Nexus Xiii have achieved something quite rare in this landscape; to be different from everyone else. The formula starts with the influence of psychedelia and sci-fi, add the retro goth pop of Stranglers, REM, Psychedelic Furs, The Cure and Depeche Mode, then apply a narrative of connection and remorse.
The Haunted World, deals with life’s modern issues and calls upon memories of better days. To be clear, this isn’t a political album, but it describes the frustration of living in a negative era of capitalism, global warming and the rise of the far right, resonating well with the dystopian 80s sound.
The duo consists of welsh-born Clyde Martin on bass, guitar, synths and vocalist Jai Hill, known as poet and writer ‘The Bard of Malvern’ and also for fronting various rock and blues bands like Black Hill and Subterranean Fire. Jai currently lives in Istanbul, Turkey but touches base with Worcestershire via social media and regular visits home.
Over the last two years, Martin and Jai have been sending music files across the water to perfect their sound. There are 8 songs, which go from rousing and foot-stomping to moody and ethereal.
The opener After Hours kicks straight into the anthemic, perhaps from the flim ‘Pretty in Pink.’ It discusses a plastic world, where madness, war, and climate change are causing the narrator to lose his mind. It works well and merits being the tone-setting track.
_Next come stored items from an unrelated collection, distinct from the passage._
Task: estimate the DFT (r2SCAN) result for NiZr2S4 [Fd-3m, cubic].
Answer: reflectivity (450 nm) 33 %, reflectivity (550 nm) 25 %, reflectivity (633 nm) 41 % and reflectivity (650 nm) 44 %

Task: estimate the DFT (r2SCAN) result for Sr3Pt4Al4 [Cmcm].
Answer: reflectivity (450 nm) 48 %, reflectivity (550 nm) 63 %, reflectivity (633 nm) 60 % and reflectivity (650 nm) 61 %

Q: What does DFT (r2SCAN) give for TaPd3Au4 [C2/m, monoclinic]?
A: The reflectivity (450 nm) is 62 %, the reflectivity (550 nm) is 63 %, the reflectivity (633 nm) is 59 % and the reflectivity (650 nm) is 59 %.

Task: estimate the DFT (r2SCAN) result for YRuCu [Cmcm, orthorhombic].
Answer: reflectivity (450 nm) 57 %, reflectivity (550 nm) 57 %, reflectivity (633 nm) 60 % and reflectivity (650 nm) 61 %

Task: estimate the DFT (r2SCAN) result for YRuPtSi2 [I-4m2].
Answer: reflectivity (450 nm) 38 %, reflectivity (550 nm) 53 %, reflectivity (633 nm) 52 % and reflectivity (650 nm) 52 %

Task: estimate the DFT (r2SCAN) result for Ag4Au3 [Immm].
Answer: reflectivity (450 nm) 40 %, reflectivity (550 nm) 90 %, reflectivity (633 nm) 93 % and reflectivity (650 nm) 94 %

Q: What does DFT (r2SCAN) give for LaAu2Sn2 [P4/nmm]?
A: The reflectivity (450 nm) is 55 %, the reflectivity (550 nm) is 56 %, the reflectivity (633 nm) is 57 % and the reflectivity (650 nm) is 57 %.

Task: estimate the DFT (r2SCAN) result for TiNbGe2As2 [P4mm, tetragonal].
Answer: reflectivity (450 nm) 53 %, reflectivity (550 nm) 49 %, reflectivity (633 nm) 49 % and reflectivity (650 nm) 49 %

Calculated properties

Within PBEsol, Mo6 Ni2 Pt1 (space group P-3m1, #164) is found to have a DOS within ~0.2 eV of E_F of 1.071 states/eV per atom. ZnPbTi4N2 (space group P-6m2) was studied in r2SCAN+rVV10, where its DOS within ~0.2 eV of E_F equals 0.569 states/eV per atom. Re1 S4 Sn1 (space group P2/m, #10) was studied in r2SCAN, where its DOS within ~0.2 eV of E_F equals 0.621 states/eV per atom. Within AM05, Al4 Ni3 Ru1 (space group P4/mmm, #123) is found to have a DOS within ~0.2 eV of E_F of 0.372 states/eV per atom. V8 Zn1 (space group I4/mmm, #139) was studied in r2SCAN (remark: doubtful: the average over energy may be far from the value at the Fermi level itself, and can even change the other way), where its DOS within ~0.2 eV of E_F equals 1.178 states/eV per atom. Cu1 Mo1 Nb2 (space group P4/mmm, #123) was studied in r2SCAN+rVV10, where its DOS within ~0.2 eV of E_F equals 0.793 states/eV per atom and its mean Fermi velocity ⟨v_F⟩ equals 3.529 10⁵ m/s. C1 Ta1 Ti2 (space group Cmmm, #65) was studied in r2SCAN, where its DOS within ~0.2 eV of E_F equals 0.692 states/eV per atom and its mean Fermi velocity ⟨v_F⟩ equals 2.714 10⁵ m/s. Ca1 Co1 Pt1 Si2 (space group I-4m2, #119) was studied in r2SCAN, where its DOS within ~0.2 eV of E_F equals 0.403 states/eV per atom, its electron spin polarization in an energy window around E_F equals 18.67 %, its isotropic shear modulus μ (Hill approximation) equals 69.00 GPa, its Hill-averaged Young's modulus equals 173.1 GPa, its elastic modulus C11 equals 209.3 GPa and its elastic modulus C12 equals 47.76 GPa. Au2CdZn (space group P4/mmm) (started as P4/mmm) was studied in HSE06, where its DOS within ~0.2 eV of E_F equals 0.189 states/eV per atom and its mean Fermi velocity ⟨v_F⟩ equals 15.58 10⁵ m/s. Within LDA, Pd2 Sn2 Y1 (space group I4/mmm, #139) is found to have a DOS within ~0.2 eV of E_F of 0.520 states/eV per atom. Within r2SCAN, C1 Si2 Ti2 V2 (space group Cm, #8) (at p = 9 GPa) is found to have a DOS within ~0.2 eV of E_F of 0.592 states/eV per atom. Within PBEsol, Au3 Bi1 In1 (space group P3m1, #156) ((0001)-plane biaxial strain: +3%) is found to have a DOS within ~0.2 eV of E_F of 0.355 states/eV per atom and a mean biaxial stress (tension positive) of 3.453 GPa.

DFT results

Compound	Symmetry	System	Theory	Remark	Substitutional energy [eV]
potassium ferrite (KFeO2)	I-42d	Pb_Fe center, on 1 of 8 sublattice sites	DFT-PBEsol	-	1.98
NaCl-type scandium monosulfide	-	Mn_Sc center, on 1 of 16 sublattice sites	PET-OMat-S (machine-learned potential)	-	2.65
MgLa2Sn8	Cmmm	Ge_Sn center (site 2 of 3), on 1 of 24 sublattice sites	AM05	doubtful: it includes the strain energy of another functional's geometry	0.26
Cd2GeAs4	Pnma	Mn_Cd center, on 1 of 8 sublattice sites	DFT-PBEsol	-	0.74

Calculated properties

The (100) surface of BaSrZr₂O₆ [No. 121] (8.7 Å thick layer) was studied in PBEsol, where its E_vac − E_CBM equals 2.2 eV. Within PBEsol+U, Ba₂GaVO₆ [No. 225] is found to have a CBM effective mass of 1.63 m0. Within r²SCAN, Cd₄Te₃S [No. 221] is found to have a formation energy per atom of -0.4 eV per atom. Within PBE+D3(BJ), a silicon atom occupying a bismuth lattice site (Si_Bi) in a sheet of bismuth telluroiodide (BiTeI) (+0.75% in-plane biaxial strain, 14.3% Si doping) (remark: doubtful) is found to have a VBM depth below vacuum of 5.2 eV.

DFT results

Within rev-vdW-DF2, monoclinic Ba2 Bi3 O8 Sb1 [#8] (remark: doubtful) is found to have an electron band mass of 1.64 m₀.
Within GGA-PBEsol, K4ICl3 [Pm-3m] is found to have an electron band mass of 0.41 m₀.
tetragonal Au2 Ba4 O8 Sr1 [#139] was studied in r²SCAN, where its electron band mass equals 0.63 m₀.
NaLiPbGeCl6 [R3] was studied in vdW-DF3-opt2, where its electron band mass equals 1.19 m₀.
monoclinic Ba5 S3 Se1 Te1 [#8] was studied in r²SCAN (remark: doubtful), where its electron band mass equals 0.43 m₀.
Within PBEsol+D3, rhombohedral Ag3 Cs1 Rb2 Sb2 [#166] is found to have an electron band mass of 0.25 m₀.
Within GGA-PBEsol, Ca2Zr3O8 [C2/m] is found to have an electron band mass of 1.04 m₀.
Within LDA, trigonal F2 Hf1 O6 P2 [#164] is found to have an electron band mass of 0.93 m₀.
A nanosheet of hexagonal zirconium diselenide (ZrSe2) [#186] (2-layer slab) was studied in TASK, where its electron band mass equals 0.43 m₀.
Within r²SCAN, orthorhombic Hg2 Mg1 S3 [#36] is found to have an electron band mass of 0.15 m₀.
Within MVS, tetragonal Mg1 Si1 Te4 Tl2 [#121] is found to have an electron band mass of 0.52 m₀.
orthorhombic diindium pentatelluride (In2Te5) [#36] was studied in r²SCAN+D3(BJ), where its electron band mass equals 0.27 m₀.
orthorhombic At1 Hf1 N1 [#59] was studied in r²SCAN+rVV10, where its electron band mass equals 0.40 m₀.
Measurements on ZnSiP2 (I-42d) find an electron mass of 0.4 m_e (single crystal). Within GGA-PBEsol, monoclinic zinc silicon phosphide (ZnSiP2) [#5] is found to have an electron band mass of 0.36 m₀.
Within r²SCAN, orthorhombic Pb3 S1 Sn2 Te4 [#44] (remark: doubtful) is found to have an electron band mass of 0.35 m₀.
Within r²SCAN+D3(BJ), a nanosheet of monoclinic bismuth selenoiodide (BiSeI) [#11] (2-layer slab) is found to have an electron band mass of 0.22 m₀.
Within HSE, trigonal Br6 Cs1 Mn1 Y1 [#149] is found to have an electron band mass of 0.65 m₀.
Within TASK, trigonal Ga1 O3 Si1 [#162] is found to have an electron band mass of 0.45 m₀.
A nanosheet of monoclinic arsenic trioxide (As2O3) [#5] (3-layer slab) was studied in rVV10, where its electron band mass equals 1.39 m₀.
monoclinic Fr2 Li1 Na3 P2 [#6] was studied in r²SCAN, where its electron band mass equals 0.14 m₀.
triclinic Cs1 Hg3 Rb1 S8 Sn2 [#1] was studied in LDA, where its electron band mass equals 0.29 m₀.
RbTlIn2I3Cl [Pm] was studied in GGA-PBEsol (remark: doubtful), where its electron band mass equals 0.35 m₀.
rhombohedral Co1 La2 O12 Sr2 Te2 [#148] was studied in r²SCAN, where its electron band mass equals 5.67 m₀.
Na3Tl2Br5 [C2/m] was studied in rev-vdW-DF2, where its electron band mass equals 0.64 m₀.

Computed values

We ran DFT-PBEsol on a neutral N vacancy (site 1 of 3) in AlB3N3As in Pm (32-atom cell, from the pure elements) and found that its formation energy is 3.0 eV.
We ran r2SCAN+rVV10 on a neutral Cu interstitial in BaAg2CuF8 in I-4 (24-atom cell, from the pure elements) (remark: doubtful: it includes the strain energy of another functional's geometry) and found that its formation energy is -2.1 eV.
When a neutral Al vacancy (VAl) in RuPtZnAl in No. 216 (32-atom cell, from the pure elements) is calculated with SevenNet-0 (machine-learned potential), the formation energy is 3.2 eV.
We ran SCAN on neutral H at an interstitial site (H_i) in Pb8S5Se3 in No. 2 (32-atom cell, from the pure elements) (remark: doubtful: it includes the strain energy of another functional's geometry) and found that its formation energy is 1.1 eV.
When a neutral Cd-on-Pb antisite (site 2 of 4) in Pb4Cd2SnTe7 in Cm (42-atom cell, from the pure elements) is calculated with DFT-HSE06 (remark: doubtful: it includes the strain energy of another functional's geometry), the formation energy is 0.2 eV.
When a neutral Mg vacancy (VMg) (4-fold site) in Mg3CdSn2O8 in No. 12 (28-atom cell, from the pure elements) is calculated with DFT-r2SCAN, the formation energy is 8.8 eV.
We ran DFT (LDA) on a neutral Si-on-Pd antisite in Ba2Pd6SiP in R-3m (30-atom cell, from the pure elements) (remark: doubtful: it includes the strain energy of another functional's geometry) and found that its formation energy is 0.8 eV.
When a neutral O vacancy (VO) (3-fold site) in yttrium tantalate in No. 31 (24-atom cell, from the pure elements) is calculated with r2SCAN+D3(BJ)-ATM, the formation energy is 6.5 eV.
We ran optB88-vdW on a neutral Pd vacancy (VPd) (site 1 of 4) in MoPd9Ag2 in No. 123 (24-atom cell, from the pure elements) (remark: doubtful: it includes the strain energy of another functional's geometry) and found that its formation energy is 1.4 eV.
We ran r2SCAN+D4 on a neutral Rb vacancy (VRb) in RbK3Na2As2 in No. 156 (32-atom cell, from the pure elements) and found that its formation energy is 1.1 eV.
We ran r2SCAN+rVV10 on a neutral As vacancy (VAs) in Ti5As3 in No. 193 (32-atom cell, Ti-rich) (remark: doubtful: it includes the strain energy of another functional's geometry) and found that its formation energy is 1.2 eV.
When a neutral Mo vacancy (VMo) (site 3 of 3) in Nb6Mo5Al in No. 12 (24-atom cell, from the pure elements) is calculated with DFT-PBEsol, the formation energy is 2.8 eV.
{"formula": "a-SiO₂ surface, OH coverage 4.1 nm⁻²", "case": "reaction O-H* + SiPh(OMe)3 → O-SiPh(OMe)2* + MeOH (first ligand exchange), lateral cell area of 1.45 nm²", "xc": "RPBE//r2SCAN+rVV10", "remark": "r2SCAN+rVV10 missed its lab check on barriers; one patch of a glass that a learned potential made", "transition-state energy relative to the adsorbed state [eV]": 1.69, "transition-state energy relative to the separated reactants [eV]": 1.93, "reverse reaction barrier relative to the adsorbed product state [eV]": 1.64, "maximum uphill energy along the full pathway through desorption, from any state to any later one [eV]": 1.93}
{"formula": "clean Si(001)-(2×1) apart from the reaction site", "case": "reaction CH3* + H* → CH4(g) (recombinative desorption) at neighbouring atoms of two dimers in one row (Si-CH3 and Si-H), lateral cell area of 2.36 nm²", "xc": "RPBE//r2SCAN+rVV10", "remark": "r2SCAN+rVV10 missed its lab check on barriers", "activation energy [eV]": 2.55, "reverse reaction barrier relative to the adsorbed product state [eV]": 1.47}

Calculated properties

graphite (carbon) (#194) ([112̄0] axis strained uniaxially by -4.5%) was studied in r2SCAN+rVV10, where its volume equals 8 Å³ per atom. Measurements on unstrained C (P63/mmc) find a volume of 8.82 Å³/atom (diffraction). Al₂AsP (#166) was studied in GGA-PBEsol, where its elastic constant C13 equals 70.22 GPa, its elastic constant C33 equals 150.5 GPa, its elastic constant C44 equals 57.88 GPa, its Drude plasma energy ħω_p averaged over directions equals 5.460 eV, its ωp (basal plane) equals 5.583 eV and its Drude plasma energy ħω_p along the c axis equals 5.207 eV.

Next up, All These Years sets a more emotionally intense tone. It’s about the importance of brotherhood and helping people through hard times. The groove is more fist in the air, with Jan Hammer style synths, and deeper guitar riffs reminiscent of The Dammed. Other standouts include the ‘love song with pathos’ Always For You, the dystopian Doubts and Fears or the more chilled Unseen.
Collectively the songs are as deep as they are intellectual, the music is as well constructed as it is genre-nodding. Regrettably, there are a few moments where the professional musicality drops, perhaps a line where the vocals aren’t clear, or a mismatched beat here and there. It’s a shame, but in many ways no different to how tunes sounded back in the day – part of the charm.
So this album definitely cuts deeper than a lot of the material we review in SLAP. It’s a credit to Clyde Martin’s skill that you can so easily name-check the 80s and 90s bands that influence Nexus Xiii, but to add a such a contemporary narrative is genius. The Haunted World transports you back to shoegaze guitar and pumping synths without allowing you to get too comfortable. The post-modern lyrics and the distinct talents of Martin and Hill bring a clandestine speaker-ripping energy to the sticky subterranean 80s dancefloor. Definitely a standout band.